Tuesday, May 29, 2012

This is all so unreal. On the mark of my 20th birthday, all these posts from four, three years ago. I was so depressed, so anxiety ridden. Burdened by school and heartbreak and god how could i let all those fuckers treat me as poorly as they did? I would tell my teenage self that you'll figure out who you are, you'll learn how to dress and you'll be beautiful. You'll have new friends, but more importantly still have the incredible ones from PCS. Above all i'd tell myself that you'll go to college but drop out, but you'll do so much more because of it.

i'd say you'll learn how to have a good time without a man on your side, that you'll develop a habit that most would consider alcoholism,  but you're in denial about how bad it is. I would let myself know more boys were in line to date me and fuck me over time and time again until Warren, the most unexpected relationship. which really is ironically low maintenance and stress compared to all of this stuff i had been writing about. I would say snap out of it, being boy crazy makes you a victim.

But then again i wouldnt want to tell myself anything, because i never would have learned. I would say keep writing though. Because i see now that's something i'm actually good at (woah?). I would also let myself know that Jules is a drug addicted loser who still lives at home with no legitimate job or life goals. Your boobs will get bigger to the point of being awkwardly large for your body size, all your best friends will still continue achieving amazing things but you'll learn to be unbelievably proud of them instead of a bitter jealous betch. You'll learn to love and appreciate your parents in ways you don't yet know, your mom will turn into your best friend and you and your sister will develop a whole new relationship that's x10 healthier and awesome.

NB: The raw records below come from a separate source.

* InGaZnO<sub>4</sub> quenched into the amorphous state at 270 K ps⁻¹, Zn atom (bonded to 6 O; to 4 O without the defect; 3.49 Å from the defect) at an O vacancy (charge 0; the missing O was bonded to 1 In, 1 Ga and 2 Zn; nearest metals In at 1.6 Å, Zn at 1.8 Å, Ga at 2.3 Å, Zn at 2.8 Å and Ga at 3.4 Å): DFT-r2SCAN (remark: such values missed their lab check; a learned potential made the glass) quadrupole coupling C_Q of ⁶⁷Zn -22.2 MHz, field-gradient asymmetry η 0.12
copper diphosphide [P2$_1$/c], T = 600 K by r²SCAN → lattice thermal conductivity within one 100 nm grain (a) 1.2 W/(m K), lattice thermal conductivity within one 100 nm grain (b) 1.0 W/(m K), lattice thermal conductivity within one 100 nm grain (c) 1.2 W/(m K)
Cu2ZnSiSe4 [I-42m], at 300 K by r²SCAN → lattice thermal conductivity within one 100 nm grain (a) 2.6 W/(m K), lattice thermal conductivity within one 100 nm grain (b) 2.6 W/(m K), lattice thermal conductivity within one 100 nm grain (c) 2.1 W/(m K)
KNd$_2$NbO$_6$ [C2/m], T = 600 K by r²SCAN → lattice thermal conductivity within one 100 nm grain (a) 2.0 W/(m K), lattice thermal conductivity within one 100 nm grain (b) 2.3 W/(m K), lattice thermal conductivity within one 100 nm grain (c) 1.7 W/(m K)
Ba$_2$Zn$_2$As$_3$ [C2/m], T = 300 K by r²SCAN+rVV10 → lattice thermal conductivity within one 100 nm grain (a) 1.2 W/(m K), lattice thermal conductivity within one 100 nm grain (b) 1.8 W/(m K), lattice thermal conductivity within one 100 nm grain (c) 1.2 W/(m K)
First-principles data

Within PBE+D3(BJ), a (100)-oriented surface of Al₄N₃F₃ (space group C2) (16.2 Å thick film) (remark: doubtful: it includes the strain energy of another functional's geometry) is found to have an E_surf of 2.06 J/m2. Within GGA-PBEsol, the (001) surface of Fe4Co (space group I4/mmm) (14.1 Å film) (remark: doubtful) is found to have a spin polarization near the Fermi level of -44.60 %. Within GGA-PBE, substitutional Ta on the Hf site in HfOs₂ Laves phase (1 of 12 replaced) is found to have a substitution energy of 0.91 eV. Within MACE-MPA-0 (machine-learned potential), TiSn₃O₈ (space group R3̄) is found to have an atomic volume of 11.1 Å3/atom.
DFT-r2SCAN run on Sr2MgZrS5 in Cmc21 finished: frequency ω of the strongest infrared-active mode = 221 cm^-1, infrared intensity IIR of the strongest IR-active phonon = 1131 km/mol, total intensity of the IR-active modes = 4946 km/mol, highest LO frequency of the IR-active modes = 433 cm^-1
DFT-r2SCAN run on PtS in P42/mmc finished: frequency ω of the strongest infrared-active mode = 109 cm^-1, infrared intensity IIR of the strongest IR-active phonon = 20.6 km/mol, total intensity of the IR-active modes = 48.6 km/mol, highest LO frequency of the IR-active modes = 406 cm^-1
DFT-r2SCAN run on La2Ti2O7 (lanthanum dititanate) in Cmc21 finished: frequency ω of the strongest infrared-active mode = 211 cm^-1, infrared intensity IIR of the strongest IR-active phonon = 3209 km/mol, total intensity of the IR-active modes = 16005 km/mol, highest LO frequency of the IR-active modes = 832 cm^-1
DFT-r2SCAN run on orthorhombic zinc tin nitride in Pna21 finished: frequency ω of the strongest infrared-active mode = 438 cm^-1, infrared intensity IIR of the strongest IR-active phonon = 670 km/mol, total intensity of the IR-active modes = 3610 km/mol, highest LO frequency of the IR-active modes = 694 cm^-1
r2SCAN and HSE06 run on Li3SrMnN3 in R-3 finished: frequency ω of the strongest infrared-active mode = 726 cm^-1, infrared intensity IIR of the strongest IR-active phonon = 2685 km/mol, total intensity of the IR-active modes = 6547 km/mol, highest LO frequency of the IR-active modes = 835 cm^-1
DFT-r2SCAN run on Ba2Ag2SeSF2 in P4mm finished: frequency ω of the strongest infrared-active mode = 203 cm^-1, infrared intensity IIR of the strongest IR-active phonon = 510 km/mol, total intensity of the IR-active modes = 2088 km/mol, highest LO frequency of the IR-active modes = 345 cm^-1
DFT-r2SCAN run on Cs2MgFe(CN)6 (cesium magnesium ferrocyanide) in Fm-3m finished: frequency ω of the strongest infrared-active mode = 2127 cm^-1, infrared intensity IIR of the strongest IR-active phonon = 4272 km/mol, total intensity of the IR-active modes = 6274 km/mol, highest LO frequency of the IR-active modes = 2149 cm^-1
r2SCAN+rVV10 and r2SCAN run on Ba4SrTe5 in I4/mmm finished: frequency ω of the strongest infrared-active mode = 104 cm^-1, infrared intensity IIR of the strongest IR-active phonon = 631 km/mol, total intensity of the IR-active modes = 1449 km/mol, highest LO frequency of the IR-active modes = 151 cm^-1
DFT-r2SCAN run on SrScO(AsO4) in C2/c finished: frequency ω of the strongest infrared-active mode = 518 cm^-1, infrared intensity IIR of the strongest IR-active phonon = 1623 km/mol, total intensity of the IR-active modes = 6403 km/mol, highest LO frequency of the IR-active modes = 875 cm^-1
r2SCAN+rVV10 and r2SCAN run on spinel MgSc2Te4 finished: frequency ω of the strongest infrared-active mode = 174 cm^-1, infrared intensity IIR of the strongest IR-active phonon = 2004 km/mol, total intensity of the IR-active modes = 3186 km/mol, highest LO frequency of the IR-active modes = 276 cm^-1
r2SCAN and PBEsol+U run on inverse spinel nickel thioindate in Imma finished: frequency ω of the strongest infrared-active mode = 237 cm^-1, infrared intensity IIR of the strongest IR-active phonon = 489 km/mol, total intensity of the IR-active modes = 2364 km/mol, highest LO frequency of the IR-active modes = 367 cm^-1
DFT-r2SCAN run on LiYMo2O8 (lithium yttrium double molybdate) in P-1 finished: frequency ω of the strongest infrared-active mode = 671 cm^-1, infrared intensity IIR of the strongest IR-active phonon = 1583 km/mol, total intensity of the IR-active modes = 9279 km/mol, highest LO frequency of the IR-active modes = 991 cm^-1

Computed values

Compound	Symmetry	Theory	Incompressibility [GPa]	observed
cubic YMgCu₄	F4̄3m, no. 216	r2SCAN meta-GGA	103	-
hexagonal Y₃Zr₂Sb₃	P6₃/mcm, no. 193	DFT (PBEsol)	90	-
Mn2Ga5	P4/mbm	r2SCAN meta-GGA	83	-
rhombohedral Fe₅Ge₂	R3̄m, no. 166	r2SCAN meta-GGA	145	-
TaNb2Be9	R-3m	r2SCAN meta-GGA	162	-
stannite Cu₂CdSiTe₄	I4̄2m, no. 121	r²SCAN+rVV10	57	-
tetragonal Pt₈In	I4/mmm, no. 139	r2SCAN meta-GGA	249	-
orthorhombic ZnPt₃O₆	Cmmm, no. 65	r2SCAN meta-GGA	221	-
MgZn4Te5	P3m1	r²SCAN+rVV10	49	-
orthorhombic Nb₃CP	Cmcm, no. 63	r2SCAN meta-GGA	235	-
monoclinic La₄CoGa	C2/c, no. 15	r²SCAN+rVV10	22	-
ZrF4	P21/c	r2SCAN meta-GGA	102	-
monoclinic Y₂Hf₂N₃	C2/m, no. 12	r2SCAN meta-GGA	166	-
TbPd2Ge	Pnma	r2SCAN meta-GGA	128	-
rhombohedral HgGa₄Sb₄Te	R3m, no. 160	r²SCAN+rVV10	53	-
cubic hafnium (Hf)	Fm3̄m, no. 225	r2SCAN meta-GGA	103	Hf (phase not stated): bulk modulus = 109 GPa (measurement temperature between 1 and 300 K)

First-principles data

formula; symmetry; system; functional; remark; result
Ca2Sc2CAs2; P-6m2, no. 187; under uniaxial strain of +1.2% in the [0001] direction; DFT-r2SCAN; doubtful: so small a gap may close between the k-points; computed band gap E_g 0.1 eV
IrCu2Al3; P4/mmm, no. 123; -; PET-OMat-S (machine-learned potential); without LO-TO splitting; ω_max(Γ) 361 1/cm
L12 LuAl3; -; biaxially strained by +2% in the (001) plane, cell otherwise fixed; DFT-PBEsol; -; "density of states N(E) averaged over approximately E_F ± 0.2 eV 0.364 states/eV per atom; ΔE vs. the undeformed cell 8.616 meV atom⁻¹; mean in-plane stress σ_∥ (positive = tensile) 3.800 GPa"
Ba2HfO4; I4/mmm, no. 139; under 8 GPa; DFT-PBE; -; atomic volume 16 Å³ per atom
CuPt-ordered Al0.5Ga0.5As; -; -; DFT-PBEsol; -; energy relative to the ordered P-4m2 structure -1.011 meV atom⁻¹
Cd3Zn3S5Se; Pmm2; -; RPBE; -; atomic volume 20 Å³ per atom
InTe (indium monotelluride); -; sheet, with the lattice vectors of InSe; HSE06@PBE; -; VBM depth below vacuum 5.3 eV
ordered AgAl0.5Ga0.5S2; I-4, no. 82; -; DFT-r2SCAN; -; computed band gap E_g 2.0 eV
First-principles data

β-Ba2TiO4 by DD-RSH-CAM with spin-orbit coupling → calculated difference between the lowest direct and fundamental band gaps (E_dir − E_g) in DD-RSH-CAM 0.13 eV
BeAl2SiN4 (Pc) by DD-RSH-CAM → calculated difference between the lowest direct and fundamental band gaps (E_dir − E_g) in DD-RSH-CAM 0.00 eV
PbGeO3 (R-3) by DD-RSH-CAM with spin-orbit coupling → calculated difference between the lowest direct and fundamental band gaps (E_dir − E_g) in DD-RSH-CAM 0.30 eV
TiO2 (P-3m1) by DD-RSH-CAM → calculated difference between the lowest direct and fundamental band gaps (E_dir − E_g) in DD-RSH-CAM 0.28 eV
compound & space group & functional & electronic density of states near the Fermi level (within about 0.2 eV) [states/eV per atom] & average band velocity magnitude at E_F [10⁵ m/s] & shear modulus (VRH average) [GPa] & E_VRH [GPa] & C11 [GPa] & C12 [GPa] \\
\hline
VAs2 & I4/mmm, #139 & DFT (PBEsol) & 0.629 & 5.257 & 72.26 & 184.3 & 257.1 & 76.15 \\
Computed values

AuPd<sub>2</sub>K<sub>3</sub>H<sub>7</sub> (space group P4/mmm) / r²SCAN+rVV10 / transport spin polarization (negative if minority spins dominate): 0.0 % / rms Fermi velocity: 8.13 10⁵ m/s / smallest principal plasma frequency: 4.67 eV / ρλ figure of merit: 19.5 10⁻¹⁶ Ω m² / resistivity–mean free path product along the most favorable axis: 18.7 10⁻¹⁶ Ω m² / resistivity × electron MFP, worst axis: 21.2 10⁻¹⁶ Ω m²
Ir<sub>3</sub>LaB<sub>2</sub> (space group P6/mmm) / r²SCAN+rVV10 / transport spin polarization (negative if minority spins dominate): 0.0 % / rms Fermi velocity: 5.23 10⁵ m/s / smallest principal plasma frequency: 3.47 eV / ρλ figure of merit: 17.6 10⁻¹⁶ Ω m² / resistivity–mean free path product along the most favorable axis: 11.7 10⁻¹⁶ Ω m² / resistivity × electron MFP, worst axis: 23.5 10⁻¹⁶ Ω m²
DFT results

formula & space group & system & functional & vacuum work function [eV] \\
\hline
V$_2$Mo$_4$N$_7$ & #193 & (0001) surface plane & DFT-r2SCAN & 3.49 \\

DFT results

FeCoPt2Ni3 [P2/m]
functional: HSE
average DOS within approximately ±0.4 eV of the Fermi level: 0.351 states/eV per atom
near-E_F spin polarization: -28.58 %
maximum spin magnetic moment on a single atom: 3.430 μ_B

L12 AlCu3 [Pm-3m]
functional: WC
average DOS within approximately ±0.4 eV of the Fermi level: 0.298 states/eV per atom

Cu, point defect Ge_Cu, 1 out of 27
functional: r²SCAN
average DOS within approximately ±0.4 eV of the Fermi level: 0.303 states/eV per atom

La3Al4Ge2 [C2/m], point defect Sn_Ge, 1 out of 6
functional: HSE
average DOS within approximately ±0.4 eV of the Fermi level: 0.296 states/eV per atom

First-principles data

Within HSE06, a Si atom (bonded to 4 Si at 2.33 to 2.35 Å; 3.1 Å from the defect's centre; 6.5 Å into the Si from the interface) at interstitial H (charge +1; 7.3 Å into the Si from the interface) in a stack of structural model 2 of SiO₂ on (001)-oriented Si (remark: one small model of the interface) is found to have a q_Si (IAO, ground state) of -0.01 e.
Calculated properties

perturbation theory (r2SCAN) predicts that antimony telluride (Sb$_2$Te$_3$) (Pnma, No. 62) (temperature: 600, bands: hse06, carriers: electrons, doping: 19) has an electronic permittivity, as AMSET was given it of 24.7.

r²SCAN gives scandium monosulfide (ScS) (P6$_3$/mmc, No. 194) an energy of formation of -2.1 eV per atom. When ScS (NaCl type, Fm-3m) is measured, the formation enthalpy is -413 kJ/mol (298 K).

r2SCAN+rVV10 gives AgSc2AsTe2 (R-3m) a net moment of 0.0 μB per atom.

r²SCAN gives Sc$_3$SiB$_5$ (P-62m, No. 189) (spin-orbit: if heavy) a resistivity at 300 K of a square wire 8 nm wide in r2SCAN, with any correction for spin-orbit coupling of 21.0 μΩ cm.

HSE06 gives MgCrP$_2$O$_7$ (P-1, No. 2) (temperature: 600) a share of the heat-carrying phonons' scattering that is by four-phonon collisions at 600 K by the Boltzmann equation in HSE06 of 25.2 % and a free path beyond which half of the heat is carried at 600 K by the Boltzmann equation in HSE06 of 8.9 nm.

r2SCAN+rVV10 predicts that Au$_2$Hg (Immm, No. 71) has a bulk modulus of 130 GPa.

r²SCAN predicts that Ca$_7$Sn$_2$Bi$_2$ (R-3m, No. 166) has a net moment of 0.0 μB per atom.

perturbation theory (r2SCAN) predicts that CuBeAuGeTe$_4$ (I-4, No. 82) (temperature: 600, bands: hse06, carriers: electrons, doping: 19) has an electronic permittivity, as AMSET was given it of 15.3.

1. C$_3$BrN (No. 11): r2SCAN+D3(BJ) lowest optical phonon at the zone centre (negative if imaginary) 39.13 cm⁻¹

First-principles data

| Compound | Case | Method | Remark | Result |
|---|---|---|---|---|
| amorphous InGaZnO4 generated with a cooling rate of 3 K/ps | O atom (neighbours Ga at 1.87 Å (which has 5 O), Zn at 2.05 Å (4 O), In at 2.14 Å (6 O), Zn at 2.17 Å (5 O); 3.65 Å from the defect) at interstitial H (charge -1; as H on metal; nearest metals In at 1.9 Å, Zn at 1.9 Å, Zn at 2.5 Å, In at 3.2 Å and In at 3.3 Å) | LAK ΔSCF on r2SCAN geometries | not checked against measurements; a learned potential made the glass; usually not the lowest form at this charge; includes a lasting rearrangement of the glass; without the cell's charged background, about 0.2 eV higher per unit of positive charge | EB(O 1s) − ⟨EB(O 1s, defect-free film)⟩ -0.85 eV |
| Si(111)–SiO2 interface | O atom (bonded to 2 Si at 1.62 to 1.64 Å with an angle of 120°; 1.6 Å from the defect's centre; 4.4 Å into the amorphous SiO2 from the interface) at a Si dangling bond (backed by three O) (charge 0; spin moment 1 μB; 4.8 Å into the amorphous SiO2 from the interface) in a stack | HSE06 ΔSCF | atoms' shifts narrowly missed their lab check; one small model of the interface; the mean of any spin-split line | O 1s binding energy shift with respect to the same atom without the defect -0.11 eV |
Simulation summary

## an O vacancy with 2 N in place of 2 O beside it near the interface of amorphous Al2O3 on amorphous In3GaZn2O8, 0.4 Å into the amorphous In3GaZn2O8 from interface 1
r2SCAN results
remark: one site in one model; a metastable level in HSE06; the glass itself may hold the carrier; includes a wider rearrangement of the stack; a broken-symmetry spin state; the same calculation in HSE06 missed its lab check
transition level above valence band of amorphous In3GaZn2O8 (+3/+2): 0.40 eV
transition level above valence band of amorphous In3GaZn2O8 (+2/+1): 0.49 eV

## extra H atom at an interstitial site near the amorphous HfO<sub>2</sub>/amorphous In<sub>3</sub>GaZn<sub>2</sub>O<sub>8</sub> interface, 7.0 Å from interface 2 in a-In<sub>3</sub>GaZn<sub>2</sub>O<sub>8</sub>, bonded to 1 O for q = +1 and to 2 In for q = -1
r2SCAN results
remark: one site in one model; one charge is only metastable; its depth differs with its charge; the same calculation in HSE06 missed its lab check
transition level above valence band of amorphous In3GaZn2O8 (+1/-1): 2.22 eV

but currently, for the time being...you're happy. You're proud, you're successful and for the most part you love your life and all the people who have in it, they make it go round and get out out of bed every morning. You're anxiety and stress levels will develop into spontaneous and severe panic attacks, but your depression is manageable and gets better. At twenty you are living in san francisco, you're returning to a new college in arizona in the fall, you can't wait. You'll be with your friends, you'll be with warren, and you'll continue being happy. Maybe even happier. Emma is your roommate and madeline is still the your best friend. the weeknd is the best thing since sliced bread and stop ripping out your god damned eye lashes.